**** EXTRACT ****
It's hardly worth getting your car cleaned when you live in the countryside. I am very bad at doing it myself and just seem to smear the dirt around and make things worse. Every now and again I am ashamed of looking like the car in Whacky Races that was continuously shrouded in a cloud of dirt (which upon looking up, I discover that I have entirely imagined) and take it to get cleaned. The place where I usually go pretty much always dirt shame me. The man in charge looks glumly at my dirty car and cannot hide his disgust as he says ‘Your car is very dirty.” This is his way of telling me that it's going to cost me more, but it turns out to be a bad tactic for a person whose job is to clean cars to be visible annoyed when a dirty car comes in to his carwash. Dirty cars are what he needs.  People with clean cars are not going to use his service. He doesn't need to make them feel good and he shouldn't make people with dirty cars feel bad. He should welcome them with open arms. Perhaps he's hoping that by shaming people with really dirty cars, they will come back before their car gets really dirty and thus provide him with more work. But it's a miscalculation. If he doesn't like dirty cars (and specifically then making them not dirty) then he is in the wrong business. 
The last time my car was almost too dirty to safely drive I happened to be in a supermarket car park where there was a car cleaning business and I took the opportunity to get the filth off the outside. They didn't judge me and in fact when the man saw how filthy the inside of the car was he looked very happy, almost salivating and saying if I came back he could sort all of that out too (I was in too much of a rush to do it straight away, but also knew I would need to tidy off the surface detritus and strewn plastic bags and stuff before he could do it.
****
*BRIEF*.
Answer these questions on the passage about car cleaning.
(a) What does the man in charge at the narrator's usual place say about the car?
(b) Where was the car cleaning business that the narrator used the last time the car was almost too dirty to drive safely?
(c) How did the man there look when he saw how filthy the inside of the car was?
**** PROVIDED DATA ****
eV to phonons, so the emission peaks at 2.47 eV. Of that relaxation, 0.29 eV is the correction for the cell's size, mostly for the ions' polarisation beyond it. The motion and its forces are only those within the cell. By the forces that set off that motion, the phonons' mean energy is 81 meV, and so the Huang–Rhys factor is 12. That makes the band 0.65 eV wide at half its height in the cold, and 0.68 eV at 300 K. The two states' parabolas cross 1.6 eV up, which is the classical barrier to capture without light. Any error in DD-RSH-CAM's gap passes into these energies. Stiff modes rule the phonons' mean energy, so the Huang–Rhys factor is a lower bound. This isn't the light of a transition within Ta's own d or f shells, which wasn't calculated. This hybrid's light, as it's calculated here, wasn't checked against measurement.", "Where Ta has a partly filled d or f shell, its levels are less sure, since its starting structures and spins come from semilocal functionals, and a hybrid too can misplace such a shell. At a charge of +5 the correction for the cell's size is 0.0 eV. It takes the charge as a point, and hasn't been tested here at so high a charge, so what rests on that state is less sure than usual.", "These further numbers aren't settled. By DD-RSH-CAM's own states, at +5, +4, +3, +2 and +1, (+2/+1) lies 0.32 eV inside the conduction band, and (+3/+2) lies 0.83 eV inside the conduction band.", "At a charge of +3, +4 and +5 it has pushed one Ti so far that it may have taken that atom's site, and left that atom as the interstitial. The two may then cost less apart."]}, "run_times": ["HSE06 single point, with a search for lower states, in our DFT code, 2 runs (78 to 79 atoms): 255 to 280 s each on 8 vCPUs (AMD EPYC).", "HSE06 relaxation, with a search for lower states, in our DFT code, 8 runs (78 to 79 atoms): 139 to 2,535 s each on 8 vCPUs (AMD EPYC, Intel Xeon).", "HSE06 band edges of the host in our DFT code (6 atoms): 11 s on 16 vCPUs (AMD EPYC).", "DD-RSH-CAM single point, with a search for lower states, in our DFT code, 2 runs (78 to 79 atoms): 188 to 417 s each on 8 vCPUs (AMD EPYC).", "DD-RSH-CAM relaxation, with a search for lower states, in our DFT code, 8 runs (78 to 79 atoms): 310 to 8,302 s each on 8 vCPUs (AMD EPYC, Intel Xeon).", "DD-RSH-CAM band edges of the host in our DFT code (6 atoms): 13 s on 16 vCPUs (AMD EPYC).", "HSE06 single point of a reference in our DFT code (1 atoms): 27 s on 8 vCPUs (AMD EPYC).", "r²SCAN single point, with a search for lower states, in our DFT code, 3 runs (78 to 79 atoms): 48 to 131 s each on 8 vCPUs (AMD EPYC, Intel Xeon).", "r²SCAN single point of a reference in our DFT code (1 atoms): 4 s on 8 vCPUs (AMD EPYC)."]}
****
*ANSWER SECTION*.
(a) He says, "Your car is very dirty."
(b) It was in a supermarket car park.
(c) He looked very happy, almost salivating.